Best ways to learn a foreign language

Being a person who gets bored quite easily I always looked for the most interactive, engaging, entertaining ways to learn something.

When it comes to learning a foreign language, I always started yawning after a few pages of any book or on-line course. Not a fault of their authors of course, indeed their texts were really good and well-thought: nice and clear explanations with lots of examples.
What bores me is the lack of engagement of my senses. Probably modern era technology-pervaded world has raised our bar for attention. Or probably it is just me :-).

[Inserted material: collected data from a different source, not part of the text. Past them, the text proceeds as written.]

Relaxed structures: MgGeO3

The amount of Au in MgGeO3 was varied, by putting it in place of one Mg atom (site 2 of 2) in cells of 40 and 20 atoms. In each cell the atoms and the lattice relaxed.

Au substituting for Mg (site 2 of 2) in MgGeO3 (C2/c), 12.5% Au, spin-polarized, relaxed in HSE06:
{"group": "C2", "cell": {"a": 12.612, "b": 9.094, "c": 9.779, "beta": 126.2}, "sites": [["Au", "2b", 0, 0.5962, 0.5], ["Ge", "4c", 0.0169, 0.2778, 0.3128], ["Ge", "4c", 0.017, 0.7836, 0.8192], ["Ge", "4c", 0.2316, 0.9654, 0.4329], ["Ge", "4c", 0.2361, 0.4671, 0.9411], ["Mg", "2a", 0, 0.1102, 0], ["Mg", "2a", 0, 0.4709, 0], ["Mg", "2b", 0, 0.9702, 0.5], ["Mg", "4c", 0.2488, 0.1398, 0.7484], ["Mg", "4c", 0.2499, 0.7821, 0.7537], ["O", "4c", 0.0599, 0.282, 0.1731], ["O", "4c", 0.0632, 0.8035, 0.6849], ["O", "4c", 0.0643, 0.1308, 0.6809], ["O", "4c", 0.0657, 0.6333, 0.1836], ["O", "4c", 0.0846, 0.9413, 0.2222], ["O", "4c", 0.0875, 0.4317, 0.7389], ["O", "4c", 0.1657, 0.3098, 0.5233], ["O", "4c", 0.1666, 0.8085, 0.0271], ["O", "4c", 0.185, 0.117, 0.0657], ["O", "4c", 0.1908, 0.62, 0.5719], ["O", "4c", 0.1921, 0.9658, 0.5753], ["O", "4c", 0.1921, 0.4668, 0.0799]]}

Au substituting for Mg (site 2 of 2) in MgGeO3 (C2/c), 12.5% Au, spin-polarized, relaxed in PBEsol:
{"group": "C2", "cell": {"a": 12.672, "b": 9.069, "c": 9.756, "beta": 126.4}, "sites": [["Au", "2b", 0, 0.5959, 0.5], ["Ge", "4c", 0.0176, 0.7826, 0.8205], ["Ge", "4c", 0.0176, 0.2769, 0.3135], ["Ge", "4c", 0.2312, 0.9657, 0.432], ["Ge", "4c", 0.2358, 0.4675, 0.9413], ["Mg", "2a", 0, 0.1063, 0], ["Mg", "2a", 0, 0.4692, 0], ["Mg", "2b", 0, 0.9699, 0.5], ["Mg", "4c", 0.2488, 0.144, 0.7483], ["Mg", "4c", 0.2496, 0.7827, 0.7534], ["O", "4c", 0.0605, 0.2818, 0.1727], ["O", "4c", 0.0637, 0.8052, 0.6852], ["O", "4c", 0.0648, 0.1291, 0.682], ["O", "4c", 0.0663, 0.6314, 0.1846], ["O", "4c", 0.0828, 0.9434, 0.2177], ["O", "4c", 0.0858, 0.4336, 0.7359], ["O", "4c", 0.1679, 0.307, 0.5278], ["O", "4c", 0.1687, 0.806, 0.0315], ["O", "4c", 0.1846, 0.1184, 0.0647], ["O", "4c", 0.1893, 0.6218, 0.5695], ["O", "4c", 0.1918, 0.9655, 0.5758], ["O", "4c", 0.192, 0.4669, 0.0813]]}

Au substituting for Mg (site 2 of 2) in MgGeO3 (C2/c), 12.5% Au, spin-polarized, relaxed in r2SCAN:
{"group": "C2", "cell": {"a": 12.65, "b": 9.054, "c": 9.748, "beta": 126.42}, "sites": [["Au", "2b", 0, 0.5953, 0.5], ["Ge", "4c", 0.0178, 0.2772, 0.3138], ["Ge", "4c", 0.0179, 0.7827, 0.8207], ["Ge", "4c", 0.2305, 0.9657, 0.4314], ["Ge", "4c", 0.2357, 0.4673, 0.941], ["Mg", "2a", 0, 0.1074, 0], ["Mg", "2a", 0, 0.4694, 0], ["Mg", "2b", 0, 0.9696, 0.5], ["Mg", "4c", 0.2487, 0.1428, 0.7482], ["Mg", "4c", 0.2499, 0.783, 0.7535], ["O", "4c", 0.0603, 0.2819, 0.1733], ["O", "4c", 0.0639, 0.8046, 0.6859], ["O", "4c", 0.0642, 0.1299, 0.6812], ["O", "4c", 0.0659, 0.632, 0.1842], ["O", "4c", 0.0825, 0.9426, 0.2183], ["O", "4c", 0.0862, 0.4325, 0.7374], ["O", "4c", 0.1674, 0.3087, 0.527], ["O", "4c", 0.1686, 0.8066, 0.0306], ["O", "4c", 0.185, 0.1176, 0.0653], ["O", "4c", 0.1915, 0.9654, 0.5749], ["O", "4c", 0.1915, 0.6218, 0.5711], ["O", "4c", 0.192, 0.4669, 0.0805]]}

Au substituting for Mg (site 2 of 2) in MgGeO3 (C2/c), 25% Au, spin-polarized, relaxed in HSE06:
20
Lattice="1.2467 0 -5.1896 -4.9767 -4.6188 0.2229 -4.9767 4.6188 0.2229" pbc="T T T"
O -2.379 -0.535 -4.775
O -2.692 2.278 -4.341
O -7.745 0.842 -4.081
Mg -4.042 -2.29 -3.669
Ge -6.055 0.814 -3.665
Ge -2.028 0.814 -3.674
Mg -4.042 3.767 -3.669
O -0.339 0.842 -3.257
O -5.392 2.278 -2.997
O -5.704 -0.535 -2.563
O -2.978 0.465 -2.232
O -3.322 -2.268 -1.8
O -8.31 -0.67 -1.549
Mg -4.665 -3.717 -1.074
Ge -6.645 -0.851 -1.077
Ge -2.685 -0.851 -1.072
Au -4.665 2.088 -1.074
O -1.02 -0.67 -0.6
O -6.008 -2.268 -0.349
O -6.352 0.465 0.083

Au substituting for Mg (site 2 of 2) in MgGeO3 (C2/c), 25% Au, spin-polarized, relaxed in PBEsol:
20
Lattice="1.1773 0 -5.1756 -4.9459 -4.5855 0.1631 -4.9459 4.5855 0.1631" pbc="T T T"
O -2.465 -0.598 -4.724
O -2.723 2.268 -4.387
O -7.761 0.841 -4.178
Ge -6.063 0.809 -3.761
Mg -4.063 -2.173 -3.719
Ge -2.063 0.809 -3.676
Mg -4.063 3.755 -3.719
O -0.365 0.841 -3.259
O -5.403 2.268 -3.05
O -5.661 -0.598 -2.713
O -3.025 0.495 -2.209
O -3.319 -2.266 -1.843
O -8.279 -0.653 -1.663
Ge -6.608 -0.86 -1.19
Mg -4.652 -3.698 -1.131
Ge -2.695 -0.86 -1.071
Au -4.652 2.046 -1.131
O -1.024 -0.653 -0.599
O -5.984 -2.266 -0.418
O -6.278 0.495 -0.053

Au substituting for Mg (site 2 of 2) in MgGeO3 (C2/c), 25% Au, spin-polarized, relaxed in r2SCAN:
20
Lattice="1.1886 0 -5.1722 -4.9485 -4.5849 0.1732 -4.9485 4.5849 0.1732" pbc="T T T"
O -2.444 -0.572 -4.734
O -2.714 2.268 -4.356
O -7.75 0.841 -4.158
Mg -4.057 -2.199 -3.706
Ge -6.059 0.81 -3.745
Ge -2.055 0.81 -3.667
Mg -4.057 3.756 -3.706
O -0.364 0.841 -3.254
O -5.4 2.268 -3.056
O -5.67 -0.572 -2.678
O -3.003 0.478 -2.212
O -3.317 -2.261 -1.828
O -8.277 -0.656 -1.642
Ge -6.613 -0.858 -1.172
Mg -4.651 -3.699 -1.12
Ge -2.69 -0.858 -1.068
Au -4.651 2.043 -1.12
O -1.026 -0.656 -0.598
O -5.986 -2.261 -0.411
O -6.3 0.478 -0.028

Anyway I wrote down this list of the ways I found most entertaining (and efficient) to study a foreign language.


Duolingo
Duolingo is fun and easy. The process of learning is turned in a game, with dictation, translation and reading exercises. It is good for both beginner and more advanced users.
It uses spaced-repetition, a learning technique that increases memorization efficiency by repeating words at the right intervals of time.
In addition, immersion provides real-world texts to translate in a cooperative manner.
At the moment it supports Spanish, German, French, Portuguese, Italian and English.
Try Duolingo

Anki
Anki is an open-source spaced-repetition software based on flashcards. As the site says, it "makes remembering things easy" and "because it's a lot more efficient than traditional study methods, you can either greatly decrease your time spent studying, or greatly increase the amount you learn".
It is to be used with other learning tools. While you are studying the language, create your own deck of flashcards, the way you prefer. Or just use one of the many decks shared by others. I suggest making your own customized deck. I also suggest to give context to the words by adding example phrases. You can read this nice article by Benny Lewis about it.
Try Anki

Dictation
To be able to understand the spoken language and write it down correctly is a very important skill to learn. Not for nothing we were used to do a lot of dictation exercises in our primary schools.
There are various sites to exercise your comprehension of the spoken language with dictations. Some I used for English were Listen and writeEnglish club dictation and Dictations online.

Audio-books with text
There's nothing better than a nice voice telling you a good fable or reading you a good book. Fortunately on-line there are many audio-books with both audio and text to follow.
One good site to find audio-books is Books should be free. There you will find books in almost 30 different languages.
Let's say, for example, you'd like to hear the fable of Pinocchio, in English. Just open the text and press 'play'. Enjoy!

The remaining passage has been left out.